The rodents' voices are done by Tracy Morgan, Penelope Cruz, Sam Rockwell, Steve Buscemi and Jon Favreau, so you know exactly what kind of character each is doing. Morgan does an Ebonix-spewing dude named Blaster; Cruz is the saucy Latina Juarez; Rockwell is the heroic team leader Darwin; Buscemi is a nervous guinea pig accused of ferret ancestry; and Favreau is the chubby non-spy pig with delusions of awesomeness.

The actors appear to have recorded their scripted lines, and then spent some studio time reeling off non-sequitar exclamations that are then animated into the action scenes. So you'll see CG guinea pigs flying through the air or running from explosions, and they'll say something that doesn't even fit the moment.

Anyway, the plot: A scheming industrialist (Bill Nighy) has cooked up some plan named Clusterstorm that will activate the computer chips he has secretly embedded in his vast array of consumer electronics.

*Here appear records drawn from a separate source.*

Al2 -0.00059 0.00161 -0.00097
Al3 -0.00070 0.00058 0.00035
Al4 0.00036 0.00040 -0.00105
Al5 -0.00112 -0.00058 0.00065
Al6 0.00134 -0.00004 -0.00017
Ti1 0.00103 0.00096 0.00046
Ti2 -0.00261 0.01765 -0.00038
Ti3 0.00116 0.00211 -0.00150
Ti4 -0.00117 0.00074 0.00040
Ti5 0.00011 0.00003 0.00058
Ti6 -0.00059 0.00057 0.00029
Cl1 0.00049 -0.00048 0.00009
Cl2 -0.00032 0.00085 0.00080
Cl3 -0.00001 0.00006 0.00026
Cl4 -0.00046 -0.00089 -0.00105
Cl5 -0.00043 0.00067 0.00018
Cl6 -0.00019 -0.00022 -0.00017
Cl7 -0.00187 -0.00229 -0.00243
Cl8 0.00001 0.00186 0.00132
Cl9 -0.00269 0.00298 0.00158
Cl10 0.00185 -0.01840 0.00045
Cl11 -0.00154 0.00194 -0.00162
Cl12 -0.00062 0.00137 -0.00227
Cl13 0.00710 -0.00400 -0.00012
Cl14 0.00026 0.00051 -0.00114
Cl15 0.00080 0.00009 -0.00042
Cl16 -0.00007 0.00005 0.00080
Cl17 0.00150 -0.00264 -0.00164
Cl18 0.00111 0.00028 0.00009
Cl19 0.00145 0.00035 0.00003
Cl20 0.00068 -0.00020 0.00086
Cl21 0.00003 0.00093 -0.00096
Cl22 0.00045 0.00047 0.00011
Cl23 0.00038 -0.00014 0.00005
Cl24 -0.00003 -0.00026 0.00178
Cl25 0.00020 -0.00058 0.00082
Cl26 -0.00004 -0.00035 0.00030
Cl27 0.00021 0.00064 -0.00017
Cl28 -0.00026 0.00144 0.00109
Cl29 0.00125 0.00165 0.00107
Cl30 0.00028 -0.00010 0.00018
Cl31 -0.00084 -0.00034 -0.00110
Cl32 -0.00067 -0.00006 -0.00017
Cl33 -0.00025 -0.00008 -0.00121
Cl34 0.00066 0.00029 0.00011
Cl35 -0.00014 -0.00105 -0.00103
Cl36 -0.00132 -0.00118 -0.00027
Br1 0.00054 0.00018 -0.00002
Br2 -0.00295 -0.00111 -0.00064
Br3 0.00112 -0.00286 0.00308
Br4 -0.00351 -0.00124 0.00076
Br5 0.00080 -0.00044 0.00049
Br6 -0.00002 -0.00061 -0.00095
Br7 0.00069 0.00045 0.00056
Br8 -0.00024 -0.00043 -0.00078

Cl10 moved by 0.00061 -0.01499 0.00000
Na1 -0.00131 -0.00025 0.00076
Na2 -0.00015 0.00030 0.00055
Al1 0.00092 -0.00108 0.00124
Al2 -0.00040 0.00120 -0.00117
Al3 -0.00030 -0.00042 -0.00066
Al4 0.00040 0.00032 -0.00110
Al5 -0.00111 -0.00044 0.00054
Al6 0.00090 0.00038 0.00063
Ti1 -0.00050 -0.00025 0.00074
Ti2 0.00093 -0.01663 -0.00009
Ti3 0.00117 0.00240 -0.00131
Ti4 0.00040 -0.00027 -0.00066
Ti5 0.00021 0.00081 0.00055
Ti6 -0.00051 0.00039 -0.00001
Cl1 0.00039 -0.00037 0.00015
Cl2 0.00005 -0.00070 -0.00076
Cl3 0.00035 0.00048 0.00047
Cl4 -0.00030 -0.00035 -0.00064
Cl5 -0.00044 0.00061 0.00025
Cl6 -0.00018 -0.00022 -0.00040
Cl7 -0.00196 -0.00238 -0.00250
Cl8 0.00000 0.00181 0.00130
Cl9 -0.00262 0.00290 0.00153
Cl10 0.00047 0.01759 0.00072
Cl11 0.00052 -0.00159 0.00032
Cl12 -0.00061 0.00133 -0.00227
Cl13 -0.00654 0.00310 0.00009
Cl14 0.00022 0.00043 -0.00113
Cl15 -0.00030 -0.00049 -0.00001
Cl16 0.00033 0.00017 0.00067
Cl17 0.00150 -0.00267 -0.00165
Cl18 0.00102 0.00033 0.00012
Cl19 0.00144 0.00036 0.00003
Cl20 0.00064 -0.00003 0.00069
Cl21 -0.00020 -0.00043 0.00095
Cl22 0.00029 0.00017 0.00014
Cl23 0.00037 -0.00063 -0.00013
Cl24 -0.00006 -0.00023 0.00180
Cl25 0.00022 -0.00060 0.00089
Cl26 -0.00002 -0.00028 0.00055
Cl27 0.00018 0.00066 -0.00021
Cl28 -0.00033 0.00154 0.00120
Cl29 -0.00083 -0.00186 -0.00121
Cl30 0.00027 -0.00008 0.00019
Cl31 -0.00077 -0.00042 -0.00094
Cl32 -0.00088 -0.00041 -0.00016
Cl33 -0.00021 -0.00020 -0.00098
Cl34 0.00065 0.00025 0.00011
Cl35 -0.00015 -0.00103 -0.00102
Cl36 -0.00116 -0.00111 -0.00030
Br1 0.00070 0.00009 0.00020
Br2 0.00293 0.00081 0.00149
Br3 0.00112 -0.00286 0.00305
Br4 0.00201 0.00073 -0.00179
Br5 0.00086 -0.00045 0.00035
Br6 0.00009 -0.00049 -0.00096
Br7 0.00062 0.00048 0.00056
Br8 -0.00030 -0.00045 -0.00095

Cl10 moved by -0.00103 -0.00150 0.01489
Na1 -0.00137 -0.00028 0.00070
Na2 -0.00029 0.00029 0.00026
Al1 0.00094 -0.00115 0.00110
Al2 -0.00049 0.00147 -0.00101
Al3 -0.00022 0.00078 -0.00046
Al4 0.00046 0.00043 -0.00131
Al5 -0.00097 -0.00035 0.00057
Al6 0.00136 0.00001 -0.00023
Ti1 -0.00012 -0.00022 0.00089
Ti2 -0.01943 -0.00193 0.01632
Ti3 0.00114 0.00225 -0.00153
Ti4 -0.00046 0.00048 0.00029
Ti5 0.00006 0.00045 0.00078
Ti6 -0.00026 0.00081 -0.00071
Cl1 0.00046 -0.00046 0.00007
Cl2 -0.00036 0.00062 0.00071
Cl3 0.00038 0.00036 0.00051
Cl4 -0.00058 -0.00119 0.00208
Cl5 -0.00047 0.00061 0.00026
Cl6 -0.00018 -0.00022 -0.00013
Cl7 -0.00189 -0.00235 -0.00246
Cl8 0.00002 0.00186 0.00135
Cl9 -0.00266 0.00295 0.00157
Cl10 0.02094 0.00211 -0.01670
Cl11 0.00027 -0.00090 -0.00012
Cl12 -0.00061 0.00134 -0.00223
Cl13 -0.00065 -0.00108 -0.00039
Cl14 0.00022 0.00046 -0.00111
Cl15 0.00010 -0.00042 -0.00041
Cl16 -0.00017 0.00025 0.00094
Cl17 0.00149 -0.00263 -0.00160
Cl18 0.00093 0.00020 0.00009
Cl19 0.00136 0.00040 0.00000
Cl20 0.00056 -0.00008 0.00067
Cl21 -0.00001 -0.00039 0.00054
Cl22 0.00039 0.00032 0.00011
Cl23 0.00037 -0.00025 0.00005
Cl24 -0.00007 -0.00030 0.00186
Cl25 0.00031 -0.00076 0.00121
Cl26 0.00004 -0.00048 0.00063
Cl27 0.00019 0.00062 -0.00018
Cl28 -0.00039 0.00160 0.00123
Cl29 0.00036 0.00080 0.00052
Cl30 0.00028 -0.00013 0.00027
Cl31 -0.00083 -0.00035 -0.00110
Cl32 -0.00077 -0.00022 -0.00017
Cl33 -0.00062 -0.00024 -0.00003
Cl34 0.00064 0.00024 0.00009
Cl35 -0.00016 -0.00105 -0.00096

They set a 30-hour countdown, at which point he will activate the plot and all the gizmos will do something ... well, we don't know what, but really nasty.

Problem: After at least a dozen references to the ever-dwindling time count, Nighy finally sets things in motion by pushing a button. At one point he even shows off the button he's going to press. Question: If you have a button that can do what you want right now, why do you need a countdown? Why wouldn't you just push the button immediately?

I should mention that the human leader of G-Force is played by Zach Galifianakis, who played the man-child in this summer's biggest sleeper hit, the raunchfest "The Hangover." I can only hope there's no crossover audience.